TASKS.
1. According to the text on the noise-resilience campaign, roughly how long does it take to run the campaign?
2. Decide whether each statement agrees with the text on the noise-resilience campaign, answering yes or no and quoting the deciding words: (a) The machine may be used while the campaign is running. (b) The parallelism commits should be left unreverted. (c) Regenerating the OLD-stats summary involves measuring again.
3. In one to three sentences, explain what purpose the command "UPDATE_TESTDATA=1 yarn jest noise-resilience" serves in the text on the noise-resilience campaign.

1. Run the campaign (~4 hrs, quiet machine)

cd demo-ecommerce
yarn shaka-perf twins-build   # if needed
yarn shaka-perf twins-start
yarn build
../packages/shaka-perf/src/bench/run-noise-resilience-campaign.sh 20

Outputs land in packages/shaka-perf/src/bench/testData/<group>/. Don't use the machine during the run.

2. Generate NEW-stats summary; commit

cd packages/shaka-perf
UPDATE_TESTDATA=1 yarn jest noise-resilience

This regenerates all conclusion-*.txt files and SUMMARY.md. Commit testData/.

3. Revert stats to OLD

git show 5da18f5 --stat
git checkout 5da18f5^ -- packages/shaka-perf/src/bench/stats \
                         packages/shaka-perf/src/bench/cli/compare/generate-stats.ts \
                         packages/shaka-perf/src/bench/cli/compare/compare-results.ts
yarn build

Do not revert sampling-mode, parallelism, process-isolation, or campaign-script commits. Only revert canges in statistical methods.

4. Regenerate OLD-stats summary (no remeasurement)

DATA.
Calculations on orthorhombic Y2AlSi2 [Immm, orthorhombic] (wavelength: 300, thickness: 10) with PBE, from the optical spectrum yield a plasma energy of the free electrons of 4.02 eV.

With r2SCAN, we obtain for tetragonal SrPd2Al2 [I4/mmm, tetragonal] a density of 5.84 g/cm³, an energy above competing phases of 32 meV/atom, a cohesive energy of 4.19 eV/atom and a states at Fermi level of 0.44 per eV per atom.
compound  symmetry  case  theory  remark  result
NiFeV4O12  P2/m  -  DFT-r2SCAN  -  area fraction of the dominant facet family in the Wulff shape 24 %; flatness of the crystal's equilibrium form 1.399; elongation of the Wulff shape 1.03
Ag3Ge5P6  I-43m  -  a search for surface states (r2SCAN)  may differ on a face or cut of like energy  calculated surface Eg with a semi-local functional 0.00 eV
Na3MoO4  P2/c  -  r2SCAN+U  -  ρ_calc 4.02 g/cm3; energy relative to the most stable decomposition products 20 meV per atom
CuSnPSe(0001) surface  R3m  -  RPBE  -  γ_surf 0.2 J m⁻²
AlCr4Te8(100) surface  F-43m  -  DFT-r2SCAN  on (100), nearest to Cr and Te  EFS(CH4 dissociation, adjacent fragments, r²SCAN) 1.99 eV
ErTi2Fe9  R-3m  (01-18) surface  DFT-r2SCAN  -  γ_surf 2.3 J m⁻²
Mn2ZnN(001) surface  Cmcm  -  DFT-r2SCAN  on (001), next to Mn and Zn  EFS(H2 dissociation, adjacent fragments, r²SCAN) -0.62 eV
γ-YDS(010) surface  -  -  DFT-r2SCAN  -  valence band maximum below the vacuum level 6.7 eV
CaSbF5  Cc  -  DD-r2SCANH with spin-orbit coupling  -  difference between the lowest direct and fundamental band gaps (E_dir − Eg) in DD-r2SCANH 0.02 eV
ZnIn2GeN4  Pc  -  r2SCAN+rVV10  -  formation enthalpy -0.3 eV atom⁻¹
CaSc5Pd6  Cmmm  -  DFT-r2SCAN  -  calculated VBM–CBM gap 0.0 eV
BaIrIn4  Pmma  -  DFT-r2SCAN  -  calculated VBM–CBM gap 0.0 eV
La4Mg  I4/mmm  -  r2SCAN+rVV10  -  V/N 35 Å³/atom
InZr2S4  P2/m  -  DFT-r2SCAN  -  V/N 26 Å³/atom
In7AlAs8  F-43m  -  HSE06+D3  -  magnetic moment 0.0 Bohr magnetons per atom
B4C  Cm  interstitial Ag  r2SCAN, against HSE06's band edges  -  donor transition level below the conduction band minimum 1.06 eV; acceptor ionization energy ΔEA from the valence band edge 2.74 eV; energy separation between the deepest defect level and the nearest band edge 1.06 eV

ANSWERS BY ITEM.
1. About 4 hours.

2.
(a) No: "Don't use the machine during the run."
(b) Yes: "Do not revert sampling-mode, parallelism, process-isolation, or campaign-script commits."
(c) No: "no remeasurement"

3. The command serves to generate the NEW-stats summary. It regenerates all conclusion-*.txt files and SUMMARY.md.